Cooking the Books: Dirty Talk at the Tory Conference

‘Profit is not a dirty word, says Cameron’, read the headline in the Times (2 October), anticipating what he was going to tell the Tory conference that day:

‘It is businesses that get wages in people’s pockets, food on their tables, hope for their families and success for the country,’ he will say. ‘Profit, wealth creation, tax cuts, enterprise: these are not dirty elitist words.’

Some of this is true, but some is not. It is true that businesses do pay people wages but it can be doubted that they provide ‘hope for their families’. And ‘wealth creation’ is not a dirty word as long as it is understood that it is those who work for a wage who produce wealth not the business enterprises that employ them and only pay them as wages a part of what they produce.

As far as the workings of capitalism is concerned, Cameron’s point is valid. For capitalism, profit is not a dirty word as it’s what drives the system. It is an incentive to the profit-seeking businesses which control production under capitalism to produce, but only up to a point – the point at which it is no longer profitable to produce any more, even if some people’s needs have not been met. ‘No profit, no production’ is a basic economic law of capitalism.

The pursuit of profits distorts production by only responding to what people can pay for rather than what they need, so the richer you are the more and better you get while the needs of those who can’t pay are not met. ‘Can’t pay, can’t have’ is another basic economic law of capitalism.

The pursuit of profits also leads from time to time to overproduction (in relation to the market not needs) and the sort of economic downward that we are now in. No wonder supporters of capitalism have to work hard to try to convince people that profit is not a dirty work.

A couple of days earlier the Chancellor of the Exchequer, George Osborne, also had a go at criticising socialism, saying that for Ed Miliband (as if he was a socialist):

‘the global free market equates to a race to the bottom with the gains being shared among a smaller and smaller group of people. This is essentially the argument Karl Marx made in Das Kapital.’

Actually, Marx did say something like this, but in a speech he gave on Free Trade to a meeting of radical democrats in Brussels in 1848 rather than in Capital.

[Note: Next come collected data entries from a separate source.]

Calculated properties

tetragonal Ba1 Nb7 O9 [#123], Cd substitutional on Nb (Cd_{Nb}) (site 3 of 3), 7.14% Cd doping
functional: vdW-DF2
density of electronic states g(E) within roughly 0.4 eV on either side of the Fermi level: 0.335 states/eV per atom

orthorhombic Al1 Pd2 [#62], Mo substitutional on Pd (Mo_{Pd}) (site 2 of 2), 12.5% Mo doping
functional: r²SCAN
density of electronic states g(E) within roughly 0.4 eV on either side of the Fermi level: 0.523 states/eV per atom

TaSn3SSe7 [Pm], neutral Se vacancy (site 3 of 7), 24-atom cell
functional: HSE03
density of electronic states g(E) within roughly 0.4 eV on either side of the Fermi level: 0.261 states/eV per atom

hexagonal Ag3 Al2 Sc1 [#194]
functional: HISS
density of electronic states g(E) within roughly 0.4 eV on either side of the Fermi level: 0.334 states/eV per atom

tetragonal Ba2 Mn1 O4 [#139], Cs substitutional on Ba (Cs_{Ba}), 1 in every 10 substituted
functional: r²SCAN
remark: not the ground state
density of electronic states g(E) within roughly 0.4 eV on either side of the Fermi level: 0.410 states/eV per atom
spin polarisation near the Fermi level: 43.23 %
total magnetic moment per cell: 14.02 μ_B
largest local magnetic moment (spin contribution): 2.552 μ_B

hexagonal Hf3 Mn1 Sn2 Zr3 [#189], As substitutional on Sn (As_{Sn}), 16.7% As doping
functional: rev-vdW-DF2
density of electronic states g(E) within roughly 0.4 eV on either side of the Fermi level: 1.015 states/eV per atom

orthorhombic C1 Ge3 Si4 [#25], Bi substitutional on Si (Bi_{Si}) (site 8 of 8), 12.5% Bi doping
functional: LDA
density of electronic states g(E) within roughly 0.4 eV on either side of the Fermi level: 0.216 states/eV per atom

D019 Fe3Ga
functional: r²SCAN
density of electronic states g(E) within roughly 0.4 eV on either side of the Fermi level: 0.618 states/eV per atom
spin polarisation near the Fermi level: -44.59 %
largest local magnetic moment (spin contribution): 2.634 μ_B
lab value: Fe3Ga (Fm-3m): ordered moment 2.5 μB (for Fe)

Se8 Ta1 Zr3, neutral Zr monovacancy (V_{Zr}) (site 2 of 2) in a sheet, 36-site supercell
functional: HSE12s
density of electronic states g(E) within roughly 0.4 eV on either side of the Fermi level: 0.264 states/eV per atom

tetragonal Hf1 Sb1 Sc1 [#129], Mg substitutional on Sc (Mg_{Sc}), 1 in every 8 substituted
functional: r2SCAN+SOC
density of electronic states g(E) within roughly 0.4 eV on either side of the Fermi level: 0.681 states/eV per atom

MgAg2Zn [Fm-3m]
functional: GGA-PBEsol
density of electronic states g(E) within roughly 0.4 eV on either side of the Fermi level: 0.273 states/eV per atom

triclinic Hf4 N15 O1 Ta2 Zr10 [#1]
functional: SCAN+rVV10
density of electronic states g(E) within roughly 0.4 eV on either side of the Fermi level: 0.273 states/eV per atom

rhombohedral Co7 Nb3 Ta3 [#160], Sn substitutional on Ta (Sn_{Ta}) (16-fold site), 1 in every 12 substituted
functional: r2SCAN-L
density of electronic states g(E) within roughly 0.4 eV on either side of the Fermi level: 1.171 states/eV per atom

tetragonal Au2 In2 Sb1 Sn1 [#115], Pb substitutional on Sb (Pb_{Sb}), 1 in every 4 substituted
functional: r²SCAN
density of electronic states g(E) within roughly 0.4 eV on either side of the Fermi level: 0.396 states/eV per atom

trigonal Co1 Sn8 [#157], neutral Sn self-interstitial (Sn_{i}), 27-site supercell
functional: vdW-DF
density of electronic states g(E) within roughly 0.4 eV on either side of the Fermi level: 0.452 states/eV per atom

orthorhombic Au5 Ni3 [#65], Pd substitutional on Ni (Pd_{Ni}) (next to 8 Au and 4 Ni), 1 in every 12 substituted
functional: r²SCAN
density of electronic states g(E) within roughly 0.4 eV on either side of the Fermi level: 0.781 states/eV per atom
spin polarisation near the Fermi level: -60.21 %
largest local magnetic moment (spin contribution): 0.743 μ_B

trigonal C1 Ga4 N3 Ti8 [#164], Al substitutional on Ga (Al_{Ga}) (site 1 of 2), 25% Al doping
functional: LAK
density of electronic states g(E) within roughly 0.4 eV on either side of the Fermi level: 0.394 states/eV per atom

hexagonal C1 Ga2 Ti6 [#189]
functional: HSE
density of electronic states g(E) within roughly 0.4 eV on either side of the Fermi level: 0.457 states/eV per atom

W2MoAl [Ama2], Nb substituting for Mo, 1 in 8
functional: r2SCAN+rVV10
density of electronic states g(E) within roughly 0.4 eV on either side of the Fermi level: 0.361 states/eV per atom

rhombohedral Hf3 Pd4 [#148], Mo substitutional on Hf (Mo_{Hf}), 1 in every 12 substituted
functional: GGA-PBEsol
density of electronic states g(E) within roughly 0.4 eV on either side of the Fermi level: 0.647 states/eV per atom

orthorhombic Ir1 Ta1(001) surface [#51], d_slab = 4.8 Å
functional: GGA-PBEsol
density of electronic states g(E) within roughly 0.4 eV on either side of the Fermi level: 0.743 states/eV per atom

cubic Pd7 Te1 [#225]
functional: WC
density of electronic states g(E) within roughly 0.4 eV on either side of the Fermi level: 1.226 states/eV per atom

Zr2TiSn [P4/mmm], neutral Ti vacancy, 32-atom cell
functional: HSE
density of electronic states g(E) within roughly 0.4 eV on either side of the Fermi level: 0.896 states/eV per atom

Cs2Cd2AsBi [P4mm], Ga substituting for Cd, 1 in 8
functional: GGA-PBEsol
density of electronic states g(E) within roughly 0.4 eV on either side of the Fermi level: 0.112 states/eV per atom

tetragonal Ca5 In1 [#123], Pb substitutional on In (Pb_{In}), 1 in every 4 substituted
functional: mBEEF
density of electronic states g(E) within roughly 0.4 eV on either side of the Fermi level: 0.778 states/eV per atom

orthorhombic Ni3 Sr2 [#64]
functional: HSE
density of electronic states g(E) within roughly 0.4 eV on either side of the Fermi level: 0.382 states/eV per atom

monoclinic Ni5 Pt3 [#12], Ga substitutional on Pt (Ga_{Pt}) (site 2 of 2), 1 in every 9 substituted
functional: r²SCAN
density of electronic states g(E) within roughly 0.4 eV on either side of the Fermi level: 0.985 states/eV per atom
spin polarisation near the Fermi level: -60.95 %
total magnetic moment per cell: 13.32 μ_B
largest local magnetic moment (spin contribution): 0.884 μ_B

tetragonal Al1 Mg3 Sr4 [#123], neutral Al self-interstitial (Al_{i}), 32-site supercell
functional: r²SCAN
density of electronic states g(E) within roughly 0.4 eV on either side of the Fermi level: 0.710 states/eV per atom

trigonal S1 Sb2 Y3 [#164]
functional: GGA-PBEsol
density of electronic states g(E) within roughly 0.4 eV on either side of the Fermi level: 0.302 states/eV per atom

Ta2W5Mo [Pbam], neutral W vacancy (site 2 of 3), 32-atom cell
functional: GGA-PBEsol
density of electronic states g(E) within roughly 0.4 eV on either side of the Fermi level: 0.562 states/eV per atom

orthorhombic Cu2 Ge1 S3 [#44], Be substitutional on Ge (Be_{Ge}), 1 in every 5 substituted
functional: r²SCAN
density of electronic states g(E) within roughly 0.4 eV on either side of the Fermi level: 0.301 states/eV per atom

trigonal B6 Hf2 Sc1 [#162], neutral Sc on the Hf site (Sc_{Hf}), 27-site supercell
functional: GGA-PBEsol
remark: doubtful
density of electronic states g(E) within roughly 0.4 eV on either side of the Fermi level: 0.205 states/eV per atom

Osborne implies that, like what he accused Miliband of, Marx too wanted to try to protect people from the workings of the ‘global free market’. But he didn’t. He said he was in favour of free trade as he thought, somewhat over-optimistically, that this would speed the social revolution:

‘But, in general, the protective system of our day is conservative, while the free trade system is destructive. It breaks up old nationalities and pushes the antagonism of the proletariat and the bourgeoisie to the extreme point. In a word, the free trade system hastens the social revolution. It is in this revolutionary sense alone, gentlemen, that I vote in favour of free trade.’

Socialists still look forward to the social revolution Marx was anticipating which will replace the capitalist world market by a global socialism where, on the basis of the common ownership of the world’s resources, there would be production directly to meet people’s needs rather than for sale on a market with a view to profit.